- _What the exercise asks_
Explain in one sentence why, according to the K8s CPM excerpt below, it is desirable for a node to have at least 50% free.
:: Excerpt provided ::
K8s CPM install steps

K8s CPM requirements

K8s CPM environment variables that can be passed at launch

K8s clarifying questions

When troubleshooting the K8s CPM, ask yourself some basic questions about the environment and script requirements.

  • What are the specifications of the cluster? Is it a VM, AWS EC2 node group with autoscaling, or running on Kubernetes cloud service like EKS, GKE, or AKS?
  • How much memory in is available to the CPM on the node? kubectl describe node YOUR_NODE
  • How many milliCPU are available?
  • Is your node running any other pods or projects?
  • Is your node overprovisioned on request or limit? Hopefully there’s at least 50% free for the K8s pods to be added as needed.
  • Which storage class is being used by the cluster and is it set as the default storage class?
  • Do you have an existing persistent volume (PV) and persistent volume claim (PVC) or do you plan on letting the K8s CPM create one on demand? (via the default sc.)
  • Which container runtime is being used by your cluster? Docker, containerd, CRI-O?
  • Has the endpoint been added to the firewall’s allow list?
  • Does the cluster need a proxy to connect out to the Internet?
  • Does the cluster use a proxy to connect to internal resources?
:::
:: Dataset excerpts ::
MoNi (space group P4/nmm) by r2SCAN -> mean density of states in a window of roughly ±0.2 eV centred on E_F 1.208 states/eV per atom, average electron speed at the Fermi level 2.191 10⁵ m/s
aluminum chloride, neutral vacant Cl site (VCl) in a sheet, 32-atom host supercell, Al-rich regime by r2SCAN -> E_f 1.8 eV
HfTiCSi (space group #26), (0 1 0) face, thickness t = 4.8 Å by r2SCAN (remark: doubtful: it includes the strain energy of another functional's geometry) -> surface formation energy 2.1 J m⁻²
Ge2Bi2Te5 (space group Cm) by optB88-vdW (remark: doubtful) -> theoretical band-gap energy 0.2 eV
rutile-type iridium oxide, (1 0 0) face, thickness t = 13.5 Å by optB86b-vdW (remark: doubtful: it includes the strain energy of another functional's geometry) -> surface formation energy 2.4 J m⁻²
MnPdTe2 (space group #164), (11-20) face, thickness t = 6.2 Å by PW91 (remark: doubtful: it includes the strain energy of another functional's geometry) -> surface formation energy 0.5 J m⁻²
Sb2SeTe2 (space group #8), (0 1 0) face, thickness t = 6.3 Å by RPBE+D3 -> WF 4.3 eV
YCu (space group Pm-3m) by PBE -> cell parameter a 3.482 Å, mass density 5.995 g/cm^3, average distance from each atom to its closest neighbor 3.016 Å, mean separation ⟨d⟩ between yttrium and its 8 closest neighbors 3.016 Å [lab value: a = 3.477 Å (300 K)]
Sc2AlN3 (space group #164), (10-10) face, thickness t = 10.8 Å by PBEsol -> CBM depth below vacuum 3.1 eV
pyrite-type palladium diselenide by optB86b-vdW (remark: doubtful: it includes the strain energy of another functional's geometry) -> formation energy -0.3 eV atom⁻¹
rhombohedral bismuth telluride (space group #166), ultrathin sheet, 1L nanosheet by LDA -> CBM depth below vacuum 4.5 eV [lab value: Bi2Te3 (R-3m): electron affinity 5.2 eV]
In2GaAl3N6 (space group #157) by LDA -> m_h* (harmonic average over directions) 0.509 m0, highest phonon frequency at q = 0 for the cell used in the calculation 725.2 cm-1, GaAlN2–InAlN2 mixing energy (P3m1 endmembers as reference) -4.671 meV/atom
NbWSn2S8 (space group #8) by LDA -> mean density of states in a window of roughly ±0.4 eV centred on E_F 0.386 states/eV per atom
ScAsSe2Te (space group R3m), sheet, 1 layer by PBE+D3(BJ) -> cleaving energy 0.6 J m⁻²
gallium antimonide-I, (1 1 0) face, thickness t = 4.3 Å by LDA -> average distance from each atom to its closest neighbor 2.582 Å, film thickness t from the outermost nuclear positions 2.721 Å, shortest interatomic distance 2.582 Å
HfSiO4 (space group Cmmm), (010) surface, 6.5 Å film by revPBE -> CBM depth below vacuum 5.1 eV
ordered Al0.25Ga0.75Sb (space group #215) by PBE -> Voigt–Reuss–Hill shear modulus 28.83 GPa, E_Hill 71.78 GPa, GaSb–AlSb mixing energy (F-43m endmembers as reference) 2.765 meV/atom
Pd6ZnPb (space group P4/mmm), neutral Zn-on-Pd antisite (site 2 of 2), 32-atom cell, from the pure elements by PET-OMAD-S (machine-learned potential) -> E_f -0.8 eV
ordered Hf0.5Ti0.5O2 (space group #11) by PBEsol -> cell parameter a 6.175 Å, b-axis length 3.849 Å, lattice constant c 9.274 Å, mass density 4.376 g/cm^3, average distance from each atom to its closest neighbor 1.881 Å, interaxial angle β in the conventional cell 91.36 degrees [lab value: Hf0.5Ti0.5O2 (Pbcn): density 7.21 g/cm³]
Nb2CN (space group #156), (11-20) face, thickness t = 6.5 Å by r2SCAN -> mean density of states in a window of roughly ±0.2 eV centred on E_F 0.493 states/eV per atom
Sn3SiGe4 (space group P-43m), neutral Si-on-Sn antisite, 32-atom cell, from the pure elements by rev-vdW-DF2 (remark: doubtful: it includes the strain energy of another functional's geometry) -> E_f 0.1 eV
CeRuPO (space group #129), substitutional N impurity at the O site (NO), x_N = 12.5% by PBEsol (remark: doubtful) -> net spin magnetic moment per cell 3.32 μB
ordered Ba0.5Sr0.5F2 (space group #31), (1 0 0) face, thickness t = 6.0 Å by PBE -> surface formation energy 0.5 J m⁻²
Sn2GeSe6 (space group #162), ultrathin sheet, 1L nanosheet by HSE06@PBE -> theoretical minimum vertical band gap 1.428 eV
r2SCAN+rVV10 gives a film of Pd7Se2(001) on KMgH3(110) (remark: this method failed a lab check: work of separation) a work of separation of 1.88 J/m².

r2SCAN+rVV10 predicts that a film of HfMo2(111) on CaGe2O5(010) (remark: this method failed a lab check: work of separation) has a work of separation of 2.78 J/m².

r2SCAN+rVV10 gives a film of ScAlN2(010) [wurtzite (10-10)] on HfO2(001) [Pbca] a work of separation of 2.29 J/m², a shortest distance across of 2.01 Å and an interface dipole of -2.09 eV.

r2SCAN with HSE06 band edges predicts that NbGe2 on Ga2AsSb(001) (remark: this method failed a lab check: a barrier's change between two contacts on one III–V crystal; this method failed a lab check: a barrier's change between two nitrides or other such compounds on Si or Ge) has an electron barrier of 0.05 eV and a hole barrier of 0.37 eV.

r2SCAN+rVV10 gives Cmmm BiTi8O7(010) on P63/mmc MgMoN2(0001) a shortest distance across of 1.99 Å and an interface dipole of 0.88 eV.

r²SCAN gives amorphous SiO2/largely crystalline HfO2 with a mixed oxide layer of 50% Ce and 50% Y (remark: a learned potential made the glass) a threshold shift of -0.413 V, an added thickness of 2.818 Å and an energy per cation from its crystalline oxide of 0.248 eV.

r2SCAN+rVV10 gives a film of AlInN2(010) [wurtzite (10-10)] on Sr3V2O8(0001) a work of separation of 1.19 J/m², a shortest distance across of 2.21 Å and an interface dipole of 3.24 eV.

HSE06 with r2SCAN's spin-orbit shift gives monolayer ZrS2 stacked on monolayer Mo0.5W0.5Se2 a calculated lower sheet's gap of 1.759 eV and a calculated upper sheet's gap of 1.981 eV.

r2SCAN+rVV10 predicts that a film of TiAlN2(001) [rock salt (100)] on Ti3Al(0001) has a work of separation of 3.26 J/m², a shortest distance across of 2.17 Å and a contact potential of -2.70 eV.

r2SCAN+rVV10 with HSE06 band edges gives ZrSe2(0001) on a cubic GeTe(111) substrate a valence offset (film less substrate) of -0.59 eV and a conduction offset (film less substrate) of -0.02 eV.

r²SCAN gives CaAg on GaSb(001) an interface energy of -1.37 J/m².

HSE06+SOC predicts that the GaAsSb (Sb content 31.25%)–AlAsSb (Sb content 6.25%) heterointerface, pseudomorphic on In0.625Al0.375P(001) has an electron barrier from the first layer into the second of 0.116 eV, a hole barrier from the first layer into the second of 0.834 eV, a calculated first layer's gap of 0.862 eV and a calculated second layer's gap of 1.813 eV.

a dielectric-dependent hybrid+SOC gives PbHf0.75Sn0.25O3/PbZr0.5Hf0.5O3 on BaZrO3(001) a hole barrier from the first layer into the second of -0.129 eV, a calculated first layer's gap of 3.086 eV and a calculated second layer's gap of 2.946 eV.

r2SCAN+rVV10 predicts that a film of LaScO3(100) on Bi2MoO6(100) has a work of separation of 1.62 J/m², a shortest distance across of 2.02 Å and an interface dipole of -0.89 eV.

r2SCAN+rVV10 with HSE06 band edges predicts that PtCoO2(0001)/Ba3V2O8(0001) (remark: this method failed a lab check: a barrier's change between two metals on one substrate) has an electron barrier of 0.39 eV and a hole barrier of 4.96 eV.

r2SCAN+rVV10 with HSE06 band edges gives Nb5Se4(100)/SiC2N4(100) (remark: this method failed a lab check: a barrier's change between two metals on one substrate) an electron barrier of 2.49 eV and a hole barrier of 3.08 eV.

r2SCAN+rVV10 with HSE06 band edges predicts that BeS(110) on a ZnCN2(110) substrate has a valence offset (film less substrate) of 0.61 eV and a conduction offset (film less substrate) of -0.23 eV.

r²SCAN gives ScAl3 on InGaAs2(001) an interface energy of 0.38 J/m².

r2SCAN+rVV10 with HSE06 band edges gives Bi2Al4O9(100) on a Ca3PN(110) substrate a valence offset (film less substrate) of -3.10 eV and a conduction offset (film less substrate) of -0.86 eV.

r2SCAN+rVV10 with HSE06 band edges gives single-layer GaSe in contact with Ag(111) (remark: this method failed a lab check: a barrier's change between two contacts, against spectra) an electron barrier of 0.596 eV and a hole barrier of 2.392 eV.

r2SCAN+rVV10 predicts that a film of TiAl(101) on CaZnF4(112) has a shortest distance across of 1.97 Å and an interface dipole of 0.49 eV.

r2SCAN+rVV10 predicts that Cmcm CaAg(001) on F-43m AlAs(110) (remark: this method failed a lab check: work of separation) has a work of separation of 1.44 J/m².

r2SCAN with HSE06 band edges predicts that Au on amorphous HfO2 (remark: a learned potential made the glass; doubtful) has a hole barrier of 2.948 eV.

r²SCAN gives crystalline Re3Cr/Al2O3, with 7 interfacial O atoms per nm² (remark: a learned potential made the glass) a work function of the parted electrode of 5.625 eV and a unrelaxed work of separation of 1.584 J/m².

r2SCAN+rVV10 gives a film of BiPO4(10-10) on MgWO4(11-1) a shortest distance across of 2.01 Å.

r2SCAN+rVV10 with HSE06 band edges predicts that Fm-3m Rb2PtCl6(110) on R-3m KNdTe2(10-14) (remark: 4f levels left out) has a valence offset (film less substrate) of -2.86 eV and a conduction offset (film less substrate) of -1.44 eV.

r²SCAN gives S_As at the Ag(110)/GaAs(110) interface (2D concentration of 2.2×10¹⁴ atoms per cm²) (remark: a lone dopant may differ; an idealized interface; this method failed its lab check on Si and Ge) an electron barrier of 0.56 eV and a hole barrier of 0.40 eV.

r2SCAN+rVV10 gives a film of LaInO3(100) on Co3O4(110) a work of separation of 2.78 J/m², a shortest distance across of 1.85 Å and an interface dipole of -1.29 eV.

r²SCAN gives LuSi on Si(111) an interface energy of 0.97 J/m².

r2SCAN+rVV10 predicts that a film of YScO3(100) on PbSe(110) has a work of separation of 0.77 J/m², a shortest distance across of 2.37 Å and an interface dipole of -0.14 eV.

r²SCAN gives ZrSi2 on InP(001) an interface energy of -0.11 J/m².

r2SCAN+rVV10 with HSE06 band edges predicts that MgTe2O5(001) on a CaCN2(01-12) substrate has a valence offset (film less substrate) of 0.14 eV and a conduction offset (film less substrate) of -1.44 eV.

DFT results

Crystal & Space group & System & Functional & Remark & Result \\
\hline
Pd3S & Cmcm & -1% biaxial strain in the (010) plane & DFT (PBEsol) & - & density of states within about 0.2 eV of the Fermi energy 0.370 states/eV per atom; E_strain 1.668 meV per atom; mean biaxial stress (tension positive) -1.821 GPa \\
Ba3Zn2Pb2Ge2 & No. 8 & - & HSE06 hybrid DFT & - & density of states within about 0.2 eV of the Fermi energy 0.122 states/eV per atom \\
RhNi2Cu2Al5 & No. 99 & (001) plane strained biaxially by +0.5% & OFR2 & - & density of states within about 0.2 eV of the Fermi energy 0.357 states/eV per atom \\
Sc3RuCoGa4 & No. 174 & (0001) plane strained biaxially by -0.8% & MS0 & - & density of states within about 0.2 eV of the Fermi energy 0.533 states/eV per atom \\
L12 Pt3Ag & No. 221 & - & r2SCAN+SOC & doubtful & density of states within about 0.2 eV of the Fermi energy 0.938 states/eV per atom \\
PtPdZnGa & No. 99 & lattice parameters set to PtPdAgGa values & DFT-LDA & - & density of states within about 0.2 eV of the Fermi energy 0.337 states/eV per atom; Fermi velocity averaged over the Fermi surface 7.189 10⁵ m/s \\
HfZr4Zn & P4/mmm & +1.5% biaxial strain in the (100) plane & DFT-LDA & - & density of states within about 0.2 eV of the Fermi energy 1.344 states/eV per atom \\
TiCo2Si6 & P-3m1 & - & revTPSS & - & density of states within about 0.2 eV of the Fermi energy 0.352 states/eV per atom \\
HfAuZn4 & No. 191 & [0001] axis strained by -2.4%, remaining dimensions unchanged & TPSS & - & density of states within about 0.2 eV of the Fermi energy 0.348 states/eV per atom \\
Cr6InP & Pm-3 & on the lattice of Cr6AlP & r2SCAN meta-GGA & - & density of states within about 0.2 eV of the Fermi energy 0.678 states/eV per atom; isotropic shear modulus μ (Hill approximation) 139.3 GPa; Young's modulus (Voigt–Reuss–Hill average) 362.6 GPa; stiffness matrix element C11 516.7 GPa; stiffness matrix element C12 198.6 GPa; stiffness matrix element C44 127.4 GPa \\
Ge3Si4C3 & No. 160 & [11-20] axis strained by +4.5%, remaining dimensions unchanged & rMS-RPBEl & - & density of states within about 0.2 eV of the Fermi energy 0.110 states/eV per atom \\
Y4PdAu2Zn & R-3m & -2% uniaxial strain along [11-20] & DFT (PBEsol) & - & density of states within about 0.2 eV of the Fermi energy 0.610 states/eV per atom; E_strain 2.373 meV per atom; uniaxial stress (tension positive) -1.738 GPa \\
Cu2Co3In3 & No. 189 & - & optPBE-vdW & - & density of states within about 0.2 eV of the Fermi energy 1.166 states/eV per atom; spin polarization near EF -60.85 %; largest atomic spin magnetic moment 1.192 μB \\
RbAg3I6 & No. 65 & P = 6 GPa & DFT (PBEsol) & - & density of states within about 0.2 eV of the Fermi energy 0.495 states/eV per atom \\
Ir2NiCu2Al5 & No. 8 & - & vdW-DF2 & - & density of states within about 0.2 eV of the Fermi energy 0.405 states/eV per atom \\
Ti3WAl2 & No. 123 & - & revTPSS & - & density of states within about 0.2 eV of the Fermi energy 0.655 states/eV per atom \\
YPd4Cu2Si & No. 166 & (0001) plane strained biaxially by -0.75% & DFT-LDA & - & density of states within about 0.2 eV of the Fermi energy 0.467 states/eV per atom \\
RuNi3Cu4 & No. 35 & - & HSE06 hybrid DFT & - & density of states within about 0.2 eV of the Fermi energy 0.347 states/eV per atom; spin polarization near EF -33.93 %; largest atomic spin magnetic moment 1.588 μB \\
AlB4NAs4 & No. 160 & P = 5 GPa & HSE06 hybrid DFT & doubtful & density of states within about 0.2 eV of the Fermi energy 0.097 states/eV per atom \\
Mn2ZnGa & No. 123 & - & DFT-LDA & - & density of states within about 0.2 eV of the Fermi energy 0.576 states/eV per atom; Fermi velocity averaged over the Fermi surface 3.533 10⁵ m/s; spin polarization near EF -24.62 %; largest atomic spin magnetic moment 2.425 μB \\
FePd2Se2 & No. 72 & - & EV93 & - & density of states within about 0.2 eV of the Fermi energy 0.429 states/eV per atom; spin polarization near EF -12.86 %; largest atomic spin magnetic moment 0.826 μB \\
Mn2BiSb3 & No. 42 & - & HSE06 hybrid DFT & - & density of states within about 0.2 eV of the Fermi energy 0.386 states/eV per atom; spin polarization near EF -25.45 %; largest atomic spin magnetic moment 4.102 μB \\
Ag8Cd & No. 139 & - & r2SCAN meta-GGA & - & density of states within about 0.2 eV of the Fermi energy 0.284 states/eV per atom \\
Fe4CoNi2 & No. 42 & +3% biaxial (001) strain at constant perpendicular cell length & r2SCAN meta-GGA & - & density of states within about 0.2 eV of the Fermi energy 0.739 states/eV per atom; spin polarization near EF -61.80 %; largest atomic spin magnetic moment 3.002 μB; E_strain 26.67 meV per atom; mean biaxial stress (tension positive) 11.27 GPa \\
HgGaSe2 & No. 140 & P = 6 GPa & HSE06 hybrid DFT & - & density of states within about 0.2 eV of the Fermi energy 0.331 states/eV per atom \\
Mo2NbTe6 & C2/m & - & optB88-vdW & - & density of states within about 0.2 eV of the Fermi energy 0.284 states/eV per atom \\
ZrTaV2O6 & R3 & - & BEEF-vdW & - & density of states within about 0.2 eV of the Fermi energy 0.327 states/eV per atom; spin polarization near EF -59.98 %; largest atomic spin magnetic moment 2.289 μB \\
YTiVIr2 & No. 119 & - & TM & - & density of states within about 0.2 eV of the Fermi energy 0.766 states/eV per atom \\
vanadium digermanide (VGe2) & No. 180 & (11-20) plane strained biaxially by +3.6% & r2SCAN meta-GGA & - & density of states within about 0.2 eV of the Fermi energy 0.645 states/eV per atom; E_strain 37.36 meV per atom; mean biaxial stress (tension positive) 10.79 GPa \\
Cd2HgSeTe2 & No. 44 & - & HSE06 hybrid DFT & - & density of states within about 0.2 eV of the Fermi energy 0.302 states/eV per atom \\
Ti3Cu2In3 & No. 189 & (0001) plane strained biaxially by -0.8% & rVV10 & - & density of states within about 0.2 eV of the Fermi energy 0.870 states/eV per atom; spin polarization near EF -23.41 %; largest atomic spin magnetic moment 0.148 μB; E_strain 1.058 meV per atom; mean biaxial stress (tension positive) -1.234 GPa \\
AlSbSe2Te & No. 156 & - & DFT-LDA & - & density of states within about 0.2 eV of the Fermi energy 0.049 states/eV per atom \\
:::
- _Answer to this problem_
Having at least 50% free leaves room on the node for the K8s pods to be added as needed.